7.       In reaching my decision I have had to strike a balance of justice between the parties. In
doing so, I have had regard to the affidavit of Joanelle O’Cleirigh, Solicitor on behalf of
the applicant. At para. 18 of her affidavit, Ms. O’Cleirigh sets out the various grounds
upon which this application is opposed.
8.       Sub-paragraphs (a) to (d) refer to the practical arrangements that will have to be put in
place to accommodate the applicant in the giving of her oral evidence. It seems to me
that these practical arraignments will have to be put in place, be it a unitary or a modular
trial.
9.       At sub-paras. (e), (f) and (h), concern is raised as to a potential unfairness in requiring
both the applicant and Dr. du Feu (who will also require the same practical arrangements
as the applicant does in the giving of her evidence) to attend both modules. I am satisfied
that this concern can be answered by directing that both the applicant and Dr. du Feu can
give all their evidence in the course of the hearing of the first module, but without
prejudice of their entitlement to give evidence at the second module, should they so wish.

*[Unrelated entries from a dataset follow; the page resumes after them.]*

## gaseous FeH2, name: iron dihydride
ωB97M-V//ωB97X-D3(BJ) results
energy change of the cation on relaxation from the neutral geometry (with rearrangement): -2.54 eV
anion relaxation energy (E_relaxed − E_neutral geometry): 0.00 eV

## O vacancy with added H near the interface of HfO2/SiO2 on Si0.75Ge0.25(001) strained to Si, in a-SiO2, 0.1 Å from Si0.75Ge0.25/SiO2 interface 1 at the top Si0.75Ge0.25(001) surface
HSE06 hybrid DFT results
remark: one site in one model; not checked against measurements
E_pass (vs. H2 molecules, EF at Si0.75Ge0.25 midgap, exothermic if negative): 0.76 eV

## cyclo[C(CHCH3)CCHCHCH]* → cyclo[C(CCH3)CCHCHCH]* + H* on Ni/Si-terminated NiSi(111)
rev-vdW-DF2 results
remark: not checked against measurements
energy change of the surface reaction, each species adsorbed on its own: 0.19 eV

## clean Cu(111) surface, reaction Ru(tmm)(CO)3 → Ru(tmm)(CO)2* + CO* (Ru(tmm)(CO)3 = tricarbonyl(trimethylenemethane)ruthenium) at a full inhibitor layer of benzotriazole (bound by benzotriazole → C6H4N3* + ½ H2; 4.7 per nm²), less one molecule per cell,, supercell area of 1.48 nm²
r2SCAN+rVV10 results
remark: the inhibitors move aside, over an unknown barrier
QTAIM charge of the reacting Cu atom at the transition state: 0.15 e
QTAIM charge of the reacting Ru atom at the transition state: 0.70 e
QTAIM charge of the reacting C atom at the transition state: 0.71 e

## Ti(OiPr)4 adsorbed on hydroxylated monoclinic HfO2(-111), with 2.3 terminal OH and 2.3 bridging OH per nm², intact molecule, surface coverage 0.57 nm^-2
ωB97M-V//r2SCAN+rVV10 results
remark: not checked against measurements
adsorption energy E_ads (negative = exothermic): -3.58 eV

## O vacancy with added Cl near the interface of orthorhombic Hf0.5Zr0.5O2(100) on amorphous SiO2, located 0.3 Å inside the orthorhombic Hf0.5Zr0.5O2 layer from interface 1
r2SCAN meta-GGA results
remark: one site in one model; includes a wider rearrangement of the stack; not checked against measurements
passivation reaction energy (negative if exothermic) exchanging atoms with Cl2 molecules (Fermi level at mid-gap of orthorhombic Hf0.5Zr0.5O2): -1.15 eV
passivation reaction energy (negative if exothermic) from HCl, releasing 1/2 H2 (Fermi level at mid-gap of orthorhombic Hf0.5Zr0.5O2): -0.18 eV

## Cu(CH3) adsorbed on Al-terminated θ-CuAl2(001)
rev-vdW-DF2 results
q_ads (Bader): -0.79 e
adsorbate-induced work function change, one adsorbate per 1.46 nm²: 0.26 eV
upper end of the adsorbate's harmonic vibrational spectrum: 3019 cm⁻¹

## gallium zinc oxide (amorphous, 1 Ga per 1 Zn), O atom (bonded to 2 Ga and 2 Zn; 3.81 Å from the defect) at interstitial H (charge +1; as a hydroxyl; nearest metals Ga at 2.4 Å, Ga at 2.6 Å, Zn at 2.6 Å, Zn at 2.6 Å and Zn at 2.6 Å)
r2SCAN meta-GGA results
remark: such values missed their lab check; a learned potential made the glass; includes a lasting rearrangement of the glass
¹⁷O quadrupolar coupling constant C_Q: 2.60 MHz
EFG asymmetry parameter η: 0.41

## conversion of the ring species cyclo[CCHCH2CH2CHCH]* to cyclo[CCHCH2CHCHCH]* with release of H* onto Co(0001)
optB88-vdW//rev-vdW-DF2 results
remark: not checked against measurements
energy change of the surface reaction, each species adsorbed on its own: -0.22 eV

## reaction Ti(N(CH3)2)3Cp(g) + 1/2 [Al(N(CH3)2)3]2(g) + 15/2 H2(g) → TiAl(s) + 3 HN(CH3)2(g) + 3 CH3NCH2(g) + 5 CH4(g)
ωB97M-V with measured sublimation enthalpies and rev-vdW-DF2's formation energy of the solid results
remark: this method missed its lab check
ΔH(298 K) of reaction: 0.57 eV

## PSG with a 1:8 P:Si atomic ratio (modeled as Si32P4O74), reaction Si-O + HF → Si-F + H-O of one molecule with one Si-O bond, bond with min. ETS among those tested
r2SCAN on r2SCAN+rVV10 geometries results
remark: barely checked against measurements; the glass is a bond-switching model; probably about 0.2 eV too low, to judge by coupled cluster on molecules; the molecule may have easier ways to react
ΔE‡ relative to the molecule's lowest minimum beside the bond: 0.89 eV

## gas-phase reaction RhCp(CO)(PMe3) → RhCp(PMe3) + CO
a collision-limit estimate on r2SCAN-D4//PBE0-D3(BJ) results
remark: not checked against measurements; a ground state's spin is unsure
log10(k∞,max/s⁻¹) at 200 °C: -11.6
log10(k∞,max/s⁻¹) at 300 °C: -6.3
log10(k∞,max/s⁻¹) at 400 °C: -2.6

10.       I think the point can be made that it may well be the case that the areas covered by the
first module cover much of the applicant’s claim so that, in effect, what I am directing is
very close to a unitary trial. Also, if some or all of the issues in the first module are
determined in favour of the applicant, it may well be that agreement will be reached
between the parties without the necessity for a second module. A determination of the
issues in the first module would facilitate this.
Future proceedings
11.       Earlier in this ruling I referred to the extensive grounds upon which the applicant seeks
relief. In my view, it would be very much in the interests of the parties if the number of
reliefs being sought could be reduced. For example, it may well be the case that if one
particular order, or orders, of mandamus were granted then the others sought would
have to logically follow. This would be of great assistance to the court that will ultimately
Page 5 ⇓
hear this application and should reduce the length of the time of trial. The reliefs sought
should be reduced so that a number of “core” remedies are identified and these are
proceeded with.
Mediation
12.       I am sure that the parties in the proceedings, who are represented by skilled and
experienced lawyers, have considered mediation. I would just wish to add a few
observations of my own on this. Firstly, the court may grant the reliefs sought, but I think
it is reasonable to point out that there may well be a reluctance on the part of a court to
make orders that require supervision. Secondly, a resolution that was achieved by
mediation may have much greater flexibility and may achieve a more satisfactory
outcome for what undoubtedly is a most difficult and complex case. Thirdly, a mediation
setting, as opposed to a courtroom setting, may be more appropriate and helpful to
resolving the various issues.
Conclusion
13.       By reason of the foregoing, I am directing a modular trial: -
(a) The first module will deal with the applicant’s entitlement, if any, to orders for
mandamus, injunctions, certiorari, declaratory orders and damages (including any
entitlement to aggravated and/or exemplary damages) under the headings
claimed;
(b) The second module will deal with the assessment of damages, if any; and
(c) Both the applicant and Dr. du Feu may give the entirety of their evidence in the
course of the hearing of the first module without prejudice to their entitlement to
give evidence in the course of the second module, should they so wish.


Result:     Application by the respondent for a modular trial - granted.